According to Apple, the next iOS and iPadOS update will bring new capabilities for devices to use new apps of cryptography to help limit the spread of CSAM online, with user privacy in focus.
However, privacy advocates perceives the CSAM detection as rather Apple rolling out a "mass surveillance" features, by surveillance of every image sent on the platform.
How Apple intends to detect CSAM on its platform?
Apple is harping on what it calls "NeuralHash", a system powered by a cryptographic technology known as private set intersection, which scans iCloud photos automatically, when a user turns on iCloud photo sharing.
The CSAM detection involves on-device matching of images using a database of known CSAM image hashes provided by the National Center for Missing and Exploited Children (NCMEC) and perhaps, other child safety organizations before uploading to the cloud.
Also, the Messages app will use on-device machine learning to warn about sensitive content, while keeping communications unreadable by Apple.
Additionally, the virtual assistant, Siri will get an update to enable it provide parents and children expanded information and Search will intervene when users search for CSAM-related topics.
Apple, finally will use another cryptographic technology called threshold secret sharing to "interpret" the contents when an iCloud Photos account passes a threshold of known child abuse mark, after which the content will be manually reviewed to confirm there is actually a match, and if so, Apple will disable the user's account, with the material reported to NCMEC, and passed to law enforcement.
Why Privacy furore over Apple's plan to scan devices for CSAM?

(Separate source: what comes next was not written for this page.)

Computed values

[DFT-r2SCAN] SrPdH6 in R-3m, -1.5% uniaxial strain along [0001]: low-frequency dielectric constant = 12.5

As noble as the intention may be, privacy advocates are of the fear that it could be manipulated to detect other kinds of content for political and personal safety implications, or even employed to frame innocent individuals by sending inappropriate images designed to appear as matches for child sexual content.
Albeit, Apple users who feels that their account has been mistakenly flagged can file an appeal to have the issue resolved and their account reinstated.